---------- SELECTED EXTRACT ----------

It’s about time I tried using my artificial life as an artificial intelligence



It’s about time I tried using my artificial life as an artificial intelligence. It’s been the goal since day one. Before I could do that, I had to come up with the algorithm in the first place, and then make sure that the figures could actually evolve. To evolve, they need to change, and some of those changes should help them survive and reproduce, passing on their successful tricks to their offspring.

For months, I’d been watching self-reproducing populations emerge from randomly generated ones. The system would construct a certain number of figures, filling their memory with randomly generated numbers. Then they’d run, and usually, just die. But, the program would dump in some more random critters, until they just happened to be so constructed that they’d copy themselves into new figures—until they started making babies. When I first started, taking a page from someone else’s book, I’d planned to hand-write some seed figures that already were able to reproduce, and then mutate them. As it happens, the randomly generated populations would have self-replication emerge pretty quickly. I even found ways to make it happen faster, so that starting from scratch, self-replication can emerge within ten, fifteen minutes, often less than five. Since randomly built populations turned out to be so interesting and fun, it took forever before I finally started using mutation.

----------

- [TASK DETAILS]:
Answer these questions from the extract on artificial life.
(a) What would the system fill the memory of the figures with?
(b) What had the writer planned to hand-write when first starting?
(c) What did it take forever for the writer to finally start using?

---------- RECORD EXTRACTS ----------

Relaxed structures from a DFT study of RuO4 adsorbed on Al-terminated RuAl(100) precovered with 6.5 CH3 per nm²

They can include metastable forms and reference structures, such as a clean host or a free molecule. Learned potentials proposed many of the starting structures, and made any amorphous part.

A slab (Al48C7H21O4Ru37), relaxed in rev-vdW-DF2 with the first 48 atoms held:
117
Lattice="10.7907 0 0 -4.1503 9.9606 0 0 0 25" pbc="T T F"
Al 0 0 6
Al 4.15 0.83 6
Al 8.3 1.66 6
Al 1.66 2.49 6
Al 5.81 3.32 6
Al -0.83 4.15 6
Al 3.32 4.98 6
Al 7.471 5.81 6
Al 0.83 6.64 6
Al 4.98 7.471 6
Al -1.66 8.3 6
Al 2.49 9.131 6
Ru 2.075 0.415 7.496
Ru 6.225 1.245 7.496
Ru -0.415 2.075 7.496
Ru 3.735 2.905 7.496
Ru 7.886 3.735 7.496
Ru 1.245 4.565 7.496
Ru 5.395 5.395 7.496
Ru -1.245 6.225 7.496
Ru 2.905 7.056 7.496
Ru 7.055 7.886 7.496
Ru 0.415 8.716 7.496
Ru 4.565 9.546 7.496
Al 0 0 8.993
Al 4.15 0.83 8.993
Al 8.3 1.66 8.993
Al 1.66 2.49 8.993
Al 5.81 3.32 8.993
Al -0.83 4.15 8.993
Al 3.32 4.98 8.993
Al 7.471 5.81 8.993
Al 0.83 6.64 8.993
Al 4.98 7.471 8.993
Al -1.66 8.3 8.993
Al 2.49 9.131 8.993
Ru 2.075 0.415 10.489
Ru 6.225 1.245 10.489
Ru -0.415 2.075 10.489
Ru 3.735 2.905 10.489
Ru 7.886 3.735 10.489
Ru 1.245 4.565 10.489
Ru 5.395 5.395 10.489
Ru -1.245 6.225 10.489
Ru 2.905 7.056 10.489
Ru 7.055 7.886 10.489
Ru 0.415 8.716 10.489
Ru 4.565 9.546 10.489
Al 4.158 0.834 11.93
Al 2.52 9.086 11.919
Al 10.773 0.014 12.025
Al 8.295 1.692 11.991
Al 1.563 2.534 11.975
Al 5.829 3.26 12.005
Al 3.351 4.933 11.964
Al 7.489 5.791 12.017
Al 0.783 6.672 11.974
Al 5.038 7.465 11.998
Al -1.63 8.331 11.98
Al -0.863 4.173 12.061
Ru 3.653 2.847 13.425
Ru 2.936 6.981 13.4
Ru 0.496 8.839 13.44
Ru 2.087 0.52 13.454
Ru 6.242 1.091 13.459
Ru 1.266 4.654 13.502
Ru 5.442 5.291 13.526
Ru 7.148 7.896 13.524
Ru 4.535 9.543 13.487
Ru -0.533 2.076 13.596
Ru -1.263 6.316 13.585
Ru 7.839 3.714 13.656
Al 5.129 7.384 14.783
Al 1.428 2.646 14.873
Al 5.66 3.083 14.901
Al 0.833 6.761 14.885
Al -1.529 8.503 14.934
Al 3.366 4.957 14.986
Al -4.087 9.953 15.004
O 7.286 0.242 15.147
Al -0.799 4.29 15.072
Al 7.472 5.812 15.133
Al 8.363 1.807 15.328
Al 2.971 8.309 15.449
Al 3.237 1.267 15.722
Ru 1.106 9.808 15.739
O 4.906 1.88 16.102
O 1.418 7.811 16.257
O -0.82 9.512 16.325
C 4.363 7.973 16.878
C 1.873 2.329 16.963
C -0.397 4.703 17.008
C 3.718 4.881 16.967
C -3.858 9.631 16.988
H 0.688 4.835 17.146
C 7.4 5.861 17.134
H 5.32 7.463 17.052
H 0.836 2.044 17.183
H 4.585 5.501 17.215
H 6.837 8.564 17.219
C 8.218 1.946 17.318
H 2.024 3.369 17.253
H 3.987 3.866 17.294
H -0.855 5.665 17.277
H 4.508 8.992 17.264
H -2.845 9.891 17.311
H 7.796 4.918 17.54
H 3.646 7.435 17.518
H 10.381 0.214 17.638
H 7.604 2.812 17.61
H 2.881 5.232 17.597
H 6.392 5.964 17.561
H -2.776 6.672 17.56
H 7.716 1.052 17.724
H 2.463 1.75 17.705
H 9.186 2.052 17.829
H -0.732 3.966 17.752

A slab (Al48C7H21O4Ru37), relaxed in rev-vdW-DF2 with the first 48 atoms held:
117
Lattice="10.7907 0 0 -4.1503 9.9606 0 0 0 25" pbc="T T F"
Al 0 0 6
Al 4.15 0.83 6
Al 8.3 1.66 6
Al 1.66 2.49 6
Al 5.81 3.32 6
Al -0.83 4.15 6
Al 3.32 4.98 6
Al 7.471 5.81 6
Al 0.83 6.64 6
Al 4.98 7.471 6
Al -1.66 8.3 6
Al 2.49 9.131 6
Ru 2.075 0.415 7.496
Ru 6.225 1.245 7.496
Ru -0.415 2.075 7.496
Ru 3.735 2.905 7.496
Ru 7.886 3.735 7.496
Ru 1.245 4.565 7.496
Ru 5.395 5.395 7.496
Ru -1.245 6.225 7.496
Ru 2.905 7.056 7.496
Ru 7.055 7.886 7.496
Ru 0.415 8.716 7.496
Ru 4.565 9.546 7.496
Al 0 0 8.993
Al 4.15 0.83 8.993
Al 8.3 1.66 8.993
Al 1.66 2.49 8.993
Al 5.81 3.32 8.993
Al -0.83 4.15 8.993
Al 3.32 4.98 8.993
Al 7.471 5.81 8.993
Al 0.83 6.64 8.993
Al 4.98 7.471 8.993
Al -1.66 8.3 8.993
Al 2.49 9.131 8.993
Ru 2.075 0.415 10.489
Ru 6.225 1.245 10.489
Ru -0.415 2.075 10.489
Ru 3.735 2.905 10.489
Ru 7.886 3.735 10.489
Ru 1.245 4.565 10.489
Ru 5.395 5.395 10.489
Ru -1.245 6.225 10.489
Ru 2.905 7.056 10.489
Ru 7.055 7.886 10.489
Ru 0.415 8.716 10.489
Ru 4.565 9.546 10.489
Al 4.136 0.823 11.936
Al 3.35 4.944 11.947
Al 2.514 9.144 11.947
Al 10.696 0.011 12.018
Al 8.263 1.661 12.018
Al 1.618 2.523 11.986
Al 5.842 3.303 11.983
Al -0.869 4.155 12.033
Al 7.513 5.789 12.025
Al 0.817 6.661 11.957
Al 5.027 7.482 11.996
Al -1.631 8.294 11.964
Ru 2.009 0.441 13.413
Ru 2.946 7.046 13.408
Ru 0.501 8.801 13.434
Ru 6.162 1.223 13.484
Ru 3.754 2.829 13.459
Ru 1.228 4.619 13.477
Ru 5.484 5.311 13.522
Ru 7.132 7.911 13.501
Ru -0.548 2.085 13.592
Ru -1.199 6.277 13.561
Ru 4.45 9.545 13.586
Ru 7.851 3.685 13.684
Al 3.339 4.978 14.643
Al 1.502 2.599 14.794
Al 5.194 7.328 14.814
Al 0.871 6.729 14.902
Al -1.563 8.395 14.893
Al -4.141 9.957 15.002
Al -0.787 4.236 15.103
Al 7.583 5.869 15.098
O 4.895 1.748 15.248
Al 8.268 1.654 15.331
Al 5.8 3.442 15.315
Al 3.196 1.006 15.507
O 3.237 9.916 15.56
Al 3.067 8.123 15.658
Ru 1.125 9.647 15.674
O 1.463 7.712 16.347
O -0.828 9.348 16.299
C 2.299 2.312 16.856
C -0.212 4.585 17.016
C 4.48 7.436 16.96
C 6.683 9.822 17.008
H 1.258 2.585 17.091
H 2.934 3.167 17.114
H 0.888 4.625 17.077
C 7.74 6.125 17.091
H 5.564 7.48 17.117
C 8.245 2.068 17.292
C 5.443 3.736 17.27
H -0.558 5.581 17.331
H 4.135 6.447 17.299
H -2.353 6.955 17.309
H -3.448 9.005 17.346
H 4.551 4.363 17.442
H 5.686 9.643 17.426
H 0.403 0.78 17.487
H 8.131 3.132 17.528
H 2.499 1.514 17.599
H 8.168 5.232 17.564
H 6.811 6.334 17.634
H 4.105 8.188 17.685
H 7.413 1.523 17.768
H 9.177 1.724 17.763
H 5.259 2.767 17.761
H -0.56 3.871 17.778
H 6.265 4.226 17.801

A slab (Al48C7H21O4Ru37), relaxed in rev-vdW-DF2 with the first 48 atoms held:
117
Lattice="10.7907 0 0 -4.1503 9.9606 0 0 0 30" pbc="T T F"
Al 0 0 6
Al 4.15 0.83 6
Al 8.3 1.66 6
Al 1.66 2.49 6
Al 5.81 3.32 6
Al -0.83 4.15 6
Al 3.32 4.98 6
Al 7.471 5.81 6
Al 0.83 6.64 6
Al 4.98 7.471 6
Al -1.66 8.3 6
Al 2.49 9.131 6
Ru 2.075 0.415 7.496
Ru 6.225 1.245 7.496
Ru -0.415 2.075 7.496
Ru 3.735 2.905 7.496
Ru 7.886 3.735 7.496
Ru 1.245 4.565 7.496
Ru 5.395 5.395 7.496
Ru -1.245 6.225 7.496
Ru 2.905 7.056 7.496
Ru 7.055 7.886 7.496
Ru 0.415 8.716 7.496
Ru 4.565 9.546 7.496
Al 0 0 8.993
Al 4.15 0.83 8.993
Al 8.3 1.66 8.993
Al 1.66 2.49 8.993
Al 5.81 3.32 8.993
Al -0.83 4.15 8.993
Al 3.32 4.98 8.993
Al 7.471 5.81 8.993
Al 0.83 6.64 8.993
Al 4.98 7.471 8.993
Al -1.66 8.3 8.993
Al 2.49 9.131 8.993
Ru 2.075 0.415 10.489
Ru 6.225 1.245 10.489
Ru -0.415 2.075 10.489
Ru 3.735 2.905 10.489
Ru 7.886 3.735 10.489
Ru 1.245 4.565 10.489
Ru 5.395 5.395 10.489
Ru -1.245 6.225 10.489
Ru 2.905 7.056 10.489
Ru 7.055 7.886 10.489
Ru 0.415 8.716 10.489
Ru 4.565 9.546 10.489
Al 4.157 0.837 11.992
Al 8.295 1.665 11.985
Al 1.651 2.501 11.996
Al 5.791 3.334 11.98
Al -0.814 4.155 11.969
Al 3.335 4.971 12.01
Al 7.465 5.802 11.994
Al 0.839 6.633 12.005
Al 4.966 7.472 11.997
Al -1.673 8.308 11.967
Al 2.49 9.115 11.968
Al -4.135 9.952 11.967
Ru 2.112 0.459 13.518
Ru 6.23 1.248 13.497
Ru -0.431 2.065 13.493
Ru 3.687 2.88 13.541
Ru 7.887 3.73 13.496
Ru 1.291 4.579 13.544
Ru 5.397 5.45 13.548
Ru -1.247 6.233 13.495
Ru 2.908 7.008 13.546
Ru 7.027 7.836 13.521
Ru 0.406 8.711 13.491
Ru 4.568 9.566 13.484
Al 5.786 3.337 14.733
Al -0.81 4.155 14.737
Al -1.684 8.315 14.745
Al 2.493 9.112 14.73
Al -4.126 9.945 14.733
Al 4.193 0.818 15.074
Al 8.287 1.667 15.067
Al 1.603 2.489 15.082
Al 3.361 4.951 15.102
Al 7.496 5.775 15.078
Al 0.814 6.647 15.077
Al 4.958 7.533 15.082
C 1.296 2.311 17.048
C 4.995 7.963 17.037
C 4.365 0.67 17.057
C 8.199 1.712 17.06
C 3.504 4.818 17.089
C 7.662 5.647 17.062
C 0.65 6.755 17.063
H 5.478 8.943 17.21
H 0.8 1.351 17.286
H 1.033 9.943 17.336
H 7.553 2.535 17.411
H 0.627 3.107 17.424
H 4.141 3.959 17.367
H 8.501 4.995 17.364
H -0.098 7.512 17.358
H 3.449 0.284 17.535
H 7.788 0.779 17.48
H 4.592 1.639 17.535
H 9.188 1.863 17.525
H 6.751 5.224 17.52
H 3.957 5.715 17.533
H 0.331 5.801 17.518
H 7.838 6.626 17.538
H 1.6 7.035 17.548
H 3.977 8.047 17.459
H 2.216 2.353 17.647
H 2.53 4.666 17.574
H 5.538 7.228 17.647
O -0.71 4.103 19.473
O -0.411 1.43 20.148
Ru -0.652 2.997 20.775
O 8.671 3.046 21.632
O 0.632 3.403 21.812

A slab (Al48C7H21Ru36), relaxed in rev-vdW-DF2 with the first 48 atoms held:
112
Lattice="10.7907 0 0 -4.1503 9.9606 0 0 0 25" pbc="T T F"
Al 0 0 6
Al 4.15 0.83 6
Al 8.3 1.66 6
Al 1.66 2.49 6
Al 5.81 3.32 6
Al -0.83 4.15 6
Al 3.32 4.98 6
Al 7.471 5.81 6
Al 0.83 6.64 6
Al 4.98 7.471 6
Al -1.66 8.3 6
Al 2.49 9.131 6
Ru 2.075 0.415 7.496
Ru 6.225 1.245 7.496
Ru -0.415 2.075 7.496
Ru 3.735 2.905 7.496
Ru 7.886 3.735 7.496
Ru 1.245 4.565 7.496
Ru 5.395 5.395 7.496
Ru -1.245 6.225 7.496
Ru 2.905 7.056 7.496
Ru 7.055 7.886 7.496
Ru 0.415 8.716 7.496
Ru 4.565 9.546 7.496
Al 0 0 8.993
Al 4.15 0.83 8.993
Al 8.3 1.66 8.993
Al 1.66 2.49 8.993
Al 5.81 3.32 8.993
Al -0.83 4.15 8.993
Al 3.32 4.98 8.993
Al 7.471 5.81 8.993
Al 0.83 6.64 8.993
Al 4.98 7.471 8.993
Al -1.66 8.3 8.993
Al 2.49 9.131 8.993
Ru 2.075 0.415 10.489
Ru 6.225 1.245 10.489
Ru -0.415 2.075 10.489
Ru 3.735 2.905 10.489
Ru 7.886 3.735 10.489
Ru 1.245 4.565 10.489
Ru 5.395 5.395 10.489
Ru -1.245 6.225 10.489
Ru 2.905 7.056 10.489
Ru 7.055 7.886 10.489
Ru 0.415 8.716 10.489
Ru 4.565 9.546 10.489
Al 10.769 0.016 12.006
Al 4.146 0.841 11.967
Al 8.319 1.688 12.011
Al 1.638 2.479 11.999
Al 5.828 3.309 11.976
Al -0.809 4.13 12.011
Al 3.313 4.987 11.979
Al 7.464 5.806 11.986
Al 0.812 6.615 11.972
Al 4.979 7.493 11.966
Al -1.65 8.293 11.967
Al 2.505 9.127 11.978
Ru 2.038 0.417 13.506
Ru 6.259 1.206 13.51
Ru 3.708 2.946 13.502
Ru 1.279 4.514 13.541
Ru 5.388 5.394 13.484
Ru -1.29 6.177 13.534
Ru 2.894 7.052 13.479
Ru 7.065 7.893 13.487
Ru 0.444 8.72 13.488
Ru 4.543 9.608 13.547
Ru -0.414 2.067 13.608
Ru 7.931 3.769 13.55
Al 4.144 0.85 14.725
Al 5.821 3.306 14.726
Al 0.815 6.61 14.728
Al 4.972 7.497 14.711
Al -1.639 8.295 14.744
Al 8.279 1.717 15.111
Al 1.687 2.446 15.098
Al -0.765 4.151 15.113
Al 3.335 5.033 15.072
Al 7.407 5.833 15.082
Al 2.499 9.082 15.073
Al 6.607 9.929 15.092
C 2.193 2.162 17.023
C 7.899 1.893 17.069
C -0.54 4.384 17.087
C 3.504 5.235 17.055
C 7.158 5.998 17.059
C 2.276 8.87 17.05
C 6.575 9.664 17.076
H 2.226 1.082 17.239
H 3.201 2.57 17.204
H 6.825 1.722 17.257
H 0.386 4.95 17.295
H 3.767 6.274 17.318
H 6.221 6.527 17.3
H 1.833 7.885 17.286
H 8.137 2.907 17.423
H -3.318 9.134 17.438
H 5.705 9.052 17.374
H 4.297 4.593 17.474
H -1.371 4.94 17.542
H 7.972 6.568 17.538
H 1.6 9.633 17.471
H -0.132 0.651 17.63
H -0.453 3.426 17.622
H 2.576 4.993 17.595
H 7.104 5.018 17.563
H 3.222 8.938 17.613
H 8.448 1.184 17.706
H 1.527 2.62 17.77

----------
---------- RECORD EXTRACTS ----------

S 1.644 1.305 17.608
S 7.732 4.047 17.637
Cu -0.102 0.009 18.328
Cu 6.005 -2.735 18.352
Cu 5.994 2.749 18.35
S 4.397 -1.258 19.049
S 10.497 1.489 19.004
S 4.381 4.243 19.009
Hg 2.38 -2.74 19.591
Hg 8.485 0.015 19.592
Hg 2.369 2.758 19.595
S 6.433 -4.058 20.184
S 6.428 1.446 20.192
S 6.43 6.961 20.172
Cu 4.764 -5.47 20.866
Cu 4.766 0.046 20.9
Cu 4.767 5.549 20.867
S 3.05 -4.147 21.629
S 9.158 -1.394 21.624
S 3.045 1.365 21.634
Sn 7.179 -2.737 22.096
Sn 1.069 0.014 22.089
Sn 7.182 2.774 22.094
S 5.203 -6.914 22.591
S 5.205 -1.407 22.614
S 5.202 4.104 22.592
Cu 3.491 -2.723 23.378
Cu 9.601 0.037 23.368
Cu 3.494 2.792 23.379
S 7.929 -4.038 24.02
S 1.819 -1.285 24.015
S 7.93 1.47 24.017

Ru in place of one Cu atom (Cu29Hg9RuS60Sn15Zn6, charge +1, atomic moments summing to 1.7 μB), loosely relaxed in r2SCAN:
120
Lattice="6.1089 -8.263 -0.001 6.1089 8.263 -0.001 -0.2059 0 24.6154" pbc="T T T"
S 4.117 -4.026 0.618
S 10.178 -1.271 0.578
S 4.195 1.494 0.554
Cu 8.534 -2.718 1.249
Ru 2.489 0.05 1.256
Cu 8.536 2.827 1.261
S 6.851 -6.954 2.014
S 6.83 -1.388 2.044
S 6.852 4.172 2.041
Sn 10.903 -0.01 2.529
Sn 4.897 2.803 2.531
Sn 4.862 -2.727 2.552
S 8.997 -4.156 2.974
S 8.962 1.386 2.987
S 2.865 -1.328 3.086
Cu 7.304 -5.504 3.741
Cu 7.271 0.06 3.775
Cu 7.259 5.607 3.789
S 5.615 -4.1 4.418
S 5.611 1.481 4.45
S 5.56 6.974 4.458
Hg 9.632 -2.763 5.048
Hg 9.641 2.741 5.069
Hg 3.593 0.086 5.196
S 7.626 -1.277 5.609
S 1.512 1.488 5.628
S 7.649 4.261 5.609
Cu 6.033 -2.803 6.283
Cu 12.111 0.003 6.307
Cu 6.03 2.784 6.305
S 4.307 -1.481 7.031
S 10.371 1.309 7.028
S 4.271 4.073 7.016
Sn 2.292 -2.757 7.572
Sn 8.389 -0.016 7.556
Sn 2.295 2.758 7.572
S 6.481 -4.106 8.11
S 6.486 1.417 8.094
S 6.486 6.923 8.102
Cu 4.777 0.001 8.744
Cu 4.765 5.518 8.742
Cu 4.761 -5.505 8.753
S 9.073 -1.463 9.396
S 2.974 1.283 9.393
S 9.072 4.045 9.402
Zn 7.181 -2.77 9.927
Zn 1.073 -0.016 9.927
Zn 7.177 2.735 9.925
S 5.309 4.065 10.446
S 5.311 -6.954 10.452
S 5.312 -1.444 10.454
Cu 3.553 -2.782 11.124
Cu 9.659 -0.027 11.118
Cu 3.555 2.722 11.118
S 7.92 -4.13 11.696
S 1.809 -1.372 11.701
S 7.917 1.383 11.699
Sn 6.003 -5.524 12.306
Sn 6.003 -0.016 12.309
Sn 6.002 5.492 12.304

----------
---------- RECORD EXTRACTS ----------

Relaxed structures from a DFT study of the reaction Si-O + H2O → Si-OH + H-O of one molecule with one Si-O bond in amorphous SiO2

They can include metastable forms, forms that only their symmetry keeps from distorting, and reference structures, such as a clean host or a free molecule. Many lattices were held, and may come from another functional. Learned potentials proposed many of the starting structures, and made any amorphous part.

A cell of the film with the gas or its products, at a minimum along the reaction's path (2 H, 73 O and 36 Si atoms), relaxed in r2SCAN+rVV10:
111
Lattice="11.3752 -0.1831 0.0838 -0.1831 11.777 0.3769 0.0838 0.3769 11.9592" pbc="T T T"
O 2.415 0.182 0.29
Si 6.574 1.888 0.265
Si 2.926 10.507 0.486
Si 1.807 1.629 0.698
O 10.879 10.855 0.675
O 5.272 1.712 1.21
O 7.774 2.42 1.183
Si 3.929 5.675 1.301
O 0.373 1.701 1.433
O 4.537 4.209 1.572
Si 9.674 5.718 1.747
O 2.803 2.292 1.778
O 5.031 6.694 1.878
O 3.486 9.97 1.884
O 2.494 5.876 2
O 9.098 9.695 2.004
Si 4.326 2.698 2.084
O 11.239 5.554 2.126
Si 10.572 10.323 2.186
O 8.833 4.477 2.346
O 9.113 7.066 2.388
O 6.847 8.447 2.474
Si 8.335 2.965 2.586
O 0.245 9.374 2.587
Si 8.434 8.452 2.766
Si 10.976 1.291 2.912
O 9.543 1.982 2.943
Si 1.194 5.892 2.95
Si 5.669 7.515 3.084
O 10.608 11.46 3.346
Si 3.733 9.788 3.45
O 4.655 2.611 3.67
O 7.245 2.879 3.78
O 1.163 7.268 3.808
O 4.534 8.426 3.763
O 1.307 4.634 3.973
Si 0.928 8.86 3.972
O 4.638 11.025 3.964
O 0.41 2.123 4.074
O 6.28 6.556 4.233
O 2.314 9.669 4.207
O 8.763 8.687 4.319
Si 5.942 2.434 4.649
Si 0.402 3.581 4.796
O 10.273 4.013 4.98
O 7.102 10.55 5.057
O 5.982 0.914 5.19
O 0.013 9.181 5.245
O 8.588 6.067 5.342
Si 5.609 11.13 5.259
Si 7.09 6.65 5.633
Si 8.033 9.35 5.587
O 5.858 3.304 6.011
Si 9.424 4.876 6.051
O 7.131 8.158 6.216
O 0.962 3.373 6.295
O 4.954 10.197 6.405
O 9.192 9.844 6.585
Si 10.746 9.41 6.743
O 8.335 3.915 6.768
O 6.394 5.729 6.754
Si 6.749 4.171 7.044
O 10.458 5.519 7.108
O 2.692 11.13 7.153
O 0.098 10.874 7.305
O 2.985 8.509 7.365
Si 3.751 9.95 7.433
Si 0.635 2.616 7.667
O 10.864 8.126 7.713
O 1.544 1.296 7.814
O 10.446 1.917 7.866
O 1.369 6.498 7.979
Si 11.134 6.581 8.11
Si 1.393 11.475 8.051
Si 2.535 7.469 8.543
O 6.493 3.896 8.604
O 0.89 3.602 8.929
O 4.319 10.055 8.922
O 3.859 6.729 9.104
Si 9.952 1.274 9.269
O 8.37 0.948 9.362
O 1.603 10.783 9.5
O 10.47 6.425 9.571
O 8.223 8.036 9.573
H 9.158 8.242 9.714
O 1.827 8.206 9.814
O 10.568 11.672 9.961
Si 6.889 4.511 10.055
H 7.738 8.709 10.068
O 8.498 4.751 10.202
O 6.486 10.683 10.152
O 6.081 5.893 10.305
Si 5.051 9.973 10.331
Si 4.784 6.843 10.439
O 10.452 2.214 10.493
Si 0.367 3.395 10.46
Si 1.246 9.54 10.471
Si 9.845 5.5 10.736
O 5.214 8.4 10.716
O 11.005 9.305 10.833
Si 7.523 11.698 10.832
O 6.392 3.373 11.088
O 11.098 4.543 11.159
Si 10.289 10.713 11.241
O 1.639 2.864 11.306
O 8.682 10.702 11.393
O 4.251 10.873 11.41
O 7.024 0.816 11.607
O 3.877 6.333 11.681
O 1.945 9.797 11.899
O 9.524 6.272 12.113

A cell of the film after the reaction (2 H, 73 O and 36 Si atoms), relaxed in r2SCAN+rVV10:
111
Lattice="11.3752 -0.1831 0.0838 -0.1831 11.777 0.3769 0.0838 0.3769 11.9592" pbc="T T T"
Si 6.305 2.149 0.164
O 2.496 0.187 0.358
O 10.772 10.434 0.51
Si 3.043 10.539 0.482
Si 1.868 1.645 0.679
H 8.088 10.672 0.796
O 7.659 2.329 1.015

----------

- [RESULT OF THIS EXERCISE]:
(a) Randomly generated numbers.
(b) Some seed figures that already were able to reproduce.
(c) Mutation.